Re: Issaries Fan Policy

From: Jeff Richard <richj_at_...>
Date: Tue, 22 Mar 2005 15:07:30 -0000

> It seems to me that posting messages to mailing lists, web forums
(such
> as the Forge and RPG.net), Usenet groups, etc. is publication. It
also
> seems to me that discussions here, such as the recent discussions
of
> Carmanian Humakt, could easily count as Derivative material, and
would
> therefore each posting on the topic would require explicit
permission
> from Issaries before it can be made public.

Folk - please check out Section 2.F. I think it is safe to say that nearly all the Digest discussions I've seen over the years counts as Interpretation of Published/Official Sources (check out the second bullet - "Alternative viewpoints of published materials, such as changed cults, modifications to published information for game use, explorations of motivations or history, etc."). Although I haven't seen Appendix A (I assume Nils is working on it), I suspect the Heroquest-RPG digest and the other major digests will be operating pursuant to the Policy.

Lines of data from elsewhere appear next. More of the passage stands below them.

DFT results

r²SCAN+U gives Y₂Mn₃Sb₃O₁₄ (space group C2/m) a formation energy of -2.37 eV/atom. DFT-r2SCAN gives V₄Cr₃Al (space group P4/mmm) a formation energy of -0.04 eV/atom. DFT-r2SCAN predicts that GdScO2 (space group R-3m) has a formation energy of -3.09 eV/atom. DFT-r2SCAN predicts that Cr₃PdPt₁₂ (space group P4/mmm) has a formation energy of -0.27 eV/atom. DFT-r2SCAN predicts that Ta₂NiZn₃ (space group P6₃/mmc) has a formation energy of -0.16 eV/atom. DFT-r2SCAN gives La₆CoAu₂ (space group P2₁/c) a formation energy of -0.41 eV/atom. r²SCAN+rVV10 gives KNa₂AuS₂ (space group Pnnm) a formation energy of -1.03 eV/atom. DFT-r2SCAN predicts that Y₃Pd₂Ag₂ (space group Cmmm) has a formation energy of -0.57 eV/atom. DFT-r2SCAN gives CaNpS3 (space group Pnma) a formation energy of -2.07 eV/atom. DFT-r2SCAN gives quadruple perovskite PrCu₃Ru₄O₁₂ a formation energy of -1.36 eV/atom. DFT-r2SCAN predicts that CeNiSb2 (space group P21/m) has a formation energy of -0.81 eV/atom. DFT-r2SCAN predicts that Ti2V2GeSi (space group P4mm) has a formation energy of -0.68 eV/atom. DFT-r2SCAN gives TlAcTa₂O₇ (space group P4/mmm) a formation energy of -3.01 eV/atom. DFT-r2SCAN predicts that Y₂Rh₂In (space group Immm) has a formation energy of -0.84 eV/atom. r²SCAN+U gives Na₂FeCl₂F₄ (space group C2/m) a formation energy of -2.20 eV/atom. DFT-r2SCAN gives PdPtB (space group Pmn21) a formation energy of -0.30 eV/atom.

When C8H9BCuF6N4 in P4/nbm is calculated with r2SCAN+rVV10, the unsigned quadrupole coupling constant (QCC) of B is 0.021 MHz, the position of the highest-frequency peak in the boron NQR spectrum is 0.011 MHz, the zz component of the C electric-field-gradient tensor in its principal axis system is 3.26 ×10²¹ V/m², the η_Q(C) is 0.93, the zz component of the N electric-field-gradient tensor in its principal axis system is -6.87 ×10²¹ V/m² and the η_Q(N) is 0.43.

We ran DFT (r2SCAN) on La5YMg2 in I4/mmm and found that its ε″ (interband, 0.5 eV) is 91, its ε″ (interband, 0.75 eV) is 60, its ε″ (interband, 1 eV) is 37, its ε″ (interband, 1.25 eV) is 32, its ε″ (interband, 1.5 eV) is 33 and its ε″ (interband, 2 eV) is 20.

We ran DFT (r2SCAN) on VCrFeSi in F-43m and found that its vanadium site moment is -0.67 Bohr magnetons, its chromium site moment is 1.07 Bohr magnetons and its iron site moment is 0.64 Bohr magnetons.

We ran DFT (r2SCAN) on La2NiIr3 in R-3m and found that its unscreened Drude ħω_p is 3.42 eV, its energy of the lowest-lying plasmon is 12.87 eV, its localized surface plasmon resonance quality factor −ε_1/ε_2 at 633 nm is 0.36, its total solar absorptance of an opaque surface is 38 %, its luminous transmittance T_lum for a 10 nm thin film is 23 % and its hyperbolic bandwidth is 0.00 eV.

Calculated properties

At the DFT-r2SCAN level, ScYF6 (Fm-3m, No. 225) shows an electron density of states mass of 9.0 m_e, an effective density of conduction states at 300 K of 6.8e+20 per cm³, a distance to the next conduction band of 0.00 eV, a hole mass of 4.7 m_e, a hole density of states mass of 19 m_e and an effective density of valence states at 300 K of 2.1e+21 per cm³. At the DFT-HSE06 level, Pu2KCl7 (Cmmm, No. 65) shows a calculated band gap of 3.5 eV. According to r²SCAN+rVV10, BiSn2As (R-3m, No. 166) has an interband ε2 (0.5 eV) of 57, an interband ε2 (0.75 eV) of 42, an interband ε2 (1 eV) of 65, an interband ε2 (1.25 eV) of 72, an interband ε2 (1.5 eV) of 39 and an interband ε2 (2 eV) of 19. According to DFT-r2SCAN, ZnRu5Zr2B2 (P4/mbm, No. 127) has a field gradient Vzz (Zr) of 5.41 ×10²¹ V/m², a field gradient's asymmetry (Zr) of 0.81, a quadrupole coupling size (Zr) of 23.0 MHz, a highest NQR line (Zr) of 6.28 MHz, a field gradient Vzz (Zn) of 0.99 ×10²¹ V/m² and a field gradient's asymmetry (Zn) of 0.00. According to DFT-r2SCAN, Dy3NSe3 (Pnma, No. 62) has an electron mass (along b) of 0.22 m_e, an electron mass (along c) of 1.0 m_e and an electron mass (along a) of 1.5 m_e. At the DFT-r2SCAN level, La2Co3PtAs4 (P-4m2) shows an electrons per atom (filled shells, La 5d) of 2.3, an electrons per atom (filled shells, La 4f) of 0.2, a band centre from the Fermi level (filled shells, La 4f) of -1.92 eV, an electrons per atom (filled shells, Co 3d) of 7.9, a band centre from the Fermi level (filled shells, Co 3d) of -1.82 eV and an electrons per atom (filled shells, Pt 5d) of 9.0. At the r²SCAN + SOC level, Mn3SiN (Cmcm, No. 63) shows an orbital moments (spins along [1 −0.31 0], N) of -0.003 μB and an orbital moments (spins along c, N) of 0.000 μB. According to DFT-r2SCAN, AlMnMg14 (Amm2, No. 38) has a site moments (Mn) of 4.22 μB and a site moments (Al) of -0.05 μB.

The long and the short of this is that the Issaries Fan Policy should have absolutely NO IMPACT on your posting to the Digest. If I post violates the Fan Policy (say by posting a full chapter verbatim out of Thunder Rebels), I'm sure the List Owner can handle it.

> Even if things aren't that extreme, any posting on a Gloranthan
subject
> to any public forum (e.g. the RPG.net forums) is going to require
all
> the disclaimers be included in the posting. This is going to be a
> hassle, and may well end up stifling public discussion of
Glorantha/
> HeroQuest.

Again, most read of the fan policy suggests taht most of those postings would be covered by Section 2.F. If there is a RPG.net forum dedicated to Glorantha the forum ought to have the disclaimers. But none of the posts I've seen on forums like Forge appear to go beyond Section 2.F. Now, that section does allow Issaries to conclude at some future date that the Informal License policy isn't working and require review of all such material. But it doesn't appear that is the starting point.

I know this sort of legalistic stuff worries most non-lawyers (although from my legalistic vantage point, this language is almost dangerously permissive of fan activities - it has clearly been written to accomodate the digest and most of the personal websites out there), but if Issaries is to minimize the chance of having to litigate its IP rights (or worse having to defend its IP rights against someone claiming that some aspect of Glorantha belongs to them and that Issaries is the transgressor), Issaries needs something like this in place. One IP lawsuit would likely bankrupt Issaries (and Greg), and probably end Glorantha.